I have written before, so many times, about my mother’s death. Writing is a way to track my grief, to understand how it has changed me, and how grief itself changes over time.
Grief never dies, but it does change. And as I have grown older, it has taken on a different focus: motherhood has taught my that my mother’s loss was greater than mine.
I lost so much time with her. For years, my life felt like a collection of moments that I didn’t get to share with her. Those moments still come, but now when they come I also feel the pain of the other side of loss. Her side.
Because she lost so much more. She lost time with me and time with my brother. She lost time with the grandchildren she never got to meet. She didn’t get to be there to see me graduate high school, or college, or graduate school. Or to see me get married, or to welcome the births of my babies. She missed milestones and all the little moments in between.
When your parent dies at the age of 42, there is a pretty good chance you will, at some point, think about yourself also dying at a young age.
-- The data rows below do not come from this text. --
DFT results

AlMgSr (C2/m) by DFT (r2SCAN) -> quadrupole coupling size (Mg) 1.87 MHz, highest NQR line (Mg) 0.541 MHz, field gradient Vzz (Al) 0.95 ×10²¹ V/m², field gradient's asymmetry (Al) 0.39, quadrupole coupling size (Al) 3.37 MHz, highest NQR line (Al) 0.983 MHz
EuRbPSe4 (P2_1/m) by r2SCAN+rVV10 -> quadrupole coupling size (Eu) 160 MHz, highest NQR line (Eu) 45.4 MHz, field gradient Vzz (P) 0.57 ×10²¹ V/m², field gradient's asymmetry (P) 0.52
CsKSnTe2Se (P-1) by r2SCAN+rVV10 -> quadrupole coupling size (K) 0.574 MHz, highest NQR line (K) 0.330 MHz, field gradient Vzz (Sn) 11.9 ×10²¹ V/m², field gradient's asymmetry (Sn) 0.81, field gradient Vzz (Se) 37.3 ×10²¹ V/m², field gradient's asymmetry (Se) 0.08
CrN (I4/m) by DFT (r2SCAN) -> quadrupole coupling size (N) 0.499 MHz, highest NQR line (N) 0.469 MHz
NbNiSb (Pnma) by DFT (r2SCAN) -> quadrupole coupling size (Ni) 5.70 MHz, highest NQR line (Ni) 2.98 MHz, field gradient Vzz (Sb) 6.76 ×10²¹ V/m², field gradient's asymmetry (Sb) 0.01, quadrupole coupling size (Sb) 88.7 MHz, highest NQR line (Sb) 26.6 MHz
Sn4GaPt3La2 (P-4m2) by DFT (r2SCAN) -> quadrupole coupling size (Ga) 35.8 MHz, highest NQR line (Ga) 17.9 MHz
C12H8N2O4Zn (Fdd2) by r2SCAN+rVV10 -> quadrupole coupling size (Zn) 13.5 MHz, highest NQR line (Zn) 3.68 MHz
PdNiMg2Ge2 (Ibam) by DFT (r2SCAN) -> quadrupole coupling size (Ni) 3.91 MHz, highest NQR line (Ni) 2.03 MHz, field gradient Vzz (Pd) 2.75 ×10²¹ V/m², field gradient's asymmetry (Pd) 0.49, quadrupole coupling size (Pd) 44.0 MHz, highest NQR line (Pd) 12.6 MHz
LiBa2AsO (P21/m) by r2SCAN+rVV10 -> quadrupole coupling size (As) 26.7 MHz, highest NQR line (As) 14.8 MHz, field gradient Vzz (O) -2.04 ×10²¹ V/m², field gradient's asymmetry (O) 0.30, quadrupole coupling size (O) 1.26 MHz, highest NQR line (O) 0.373 MHz
Sc8CoPd2 (C2/m) by DFT (r2SCAN) -> quadrupole coupling size (Pd) 124 MHz, highest NQR line (Pd) 35.7 MHz
MnSO3·3H2O (P2_1/c) by r2SCAN+U+rVV10 -> quadrupole coupling size (S) 34.9 MHz, highest NQR line (S) 17.5 MHz
Sr6SbAs2I3 (C2/m) by r2SCAN+rVV10 -> quadrupole coupling size (As) 28.4 MHz, highest NQR line (As) 14.2 MHz
CoNiY2O6 (R-3) by r2SCAN+U -> quadrupole coupling size (O) 5.65 MHz, highest NQR line (O) 1.67 MHz
VTiCAs (P6_3mc) by DFT (r2SCAN) -> quadrupole coupling size (V) 1.07 MHz, highest NQR line (V) 0.230 MHz, field gradient Vzz (C) 0.18 ×10²¹ V/m², field gradient's asymmetry (C) 0.00, field gradient Vzz (As) -10.3 ×10²¹ V/m², field gradient's asymmetry (As) 0.00
InLaO3 (P2_1/m) by DFT (r2SCAN) -> quadrupole coupling size (In) 285 MHz, highest NQR line (In) 46.1 MHz
NiIr2Zn (C2/m) by DFT (r2SCAN) -> quadrupole coupling size (Zn) 16.7 MHz, highest NQR line (Zn) 4.93 MHz
CaSrOTe (P4/nmm) by DFT (r2SCAN) -> quadrupole coupling size (Ca) 5.76 MHz, highest NQR line (Ca) 1.23 MHz, field gradient Vzz (O) -1.80 ×10²¹ V/m², field gradient's asymmetry (O) 0.00, quadrupole coupling size (O) 1.11 MHz, highest NQR line (O) 0.334 MHz
InAuZr2 (P4/mmm) by DFT (r2SCAN) -> quadrupole coupling size (In) 266 MHz, highest NQR line (In) 44.4 MHz
Bi2HfSr (R-3m) by r2SCAN+rVV10 -> quadrupole coupling size (Hf) 503 MHz, highest NQR line (Hf) 108 MHz, field gradient Vzz (Bi) -7.40 ×10²¹ V/m², field gradient's asymmetry (Bi) 0.00, quadrupole coupling size (Bi) 75.5 MHz, highest NQR line (Bi) 12.6 MHz
AgNa2KO2 (Pnnm) by DFT (r2SCAN) -> quadrupole coupling size (Na) 7.24 MHz, highest NQR line (Na) 3.62 MHz, field gradient Vzz (Ag) -25.9 ×10²¹ V/m², field gradient's asymmetry (Ag) 0.07, field gradient Vzz (O) 8.48 ×10²¹ V/m², field gradient's asymmetry (O) 0.21
AlTaZr2 (P4/mmm) by DFT (r2SCAN) -> quadrupole coupling size (Ta) 1197 MHz, highest NQR line (Ta) 257 MHz, field gradient Vzz (Al) -0.94 ×10²¹ V/m², field gradient's asymmetry (Al) 0.00, quadrupole coupling size (Al) 3.33 MHz, highest NQR line (Al) 0.999 MHz
AlCoCuO4 (P4_1) by r2SCAN+U -> quadrupole coupling size (Co) 9.73 MHz, highest NQR line (Co) 1.88 MHz, field gradient Vzz (Al) -0.96 ×10²¹ V/m², field gradient's asymmetry (Al) 0.48, quadrupole coupling size (Al) 3.40 MHz, highest NQR line (Al) 0.979 MHz
Fe4CoNi (C2/m) by DFT (r2SCAN) -> quadrupole coupling size (Ni) 7.16 MHz, highest NQR line (Ni) 3.62 MHz
ZrV2Ga4 (I4/mmm) by DFT (r2SCAN) -> quadrupole coupling size (V) 5.24 MHz, highest NQR line (V) 1.12 MHz, field gradient Vzz (Ga) -5.65 ×10²¹ V/m², field gradient's asymmetry (Ga) 0.38, quadrupole coupling size (Ga) 23.4 MHz, highest NQR line (Ga) 12.0 MHz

Especially once you are in the same phase of life your parent was in at the time of their death.
I’m in that phase now, and this is what I know: I can’t imagine any loss greater than losing time with my children.
Over the last two weeks, people all over the world have come to know a slice of my beautiful girl’s character and her beautifully unique outlook on life.
But my mother, the person my daughter is named after, missed it all.
I’ve been here, and as far as I know I will still be here for decades to come, watching my girls grow, experiencing the milestones and the moments in between. That is my greatest joy.
Today, my greatest sadness is for my mom, who has missed so much.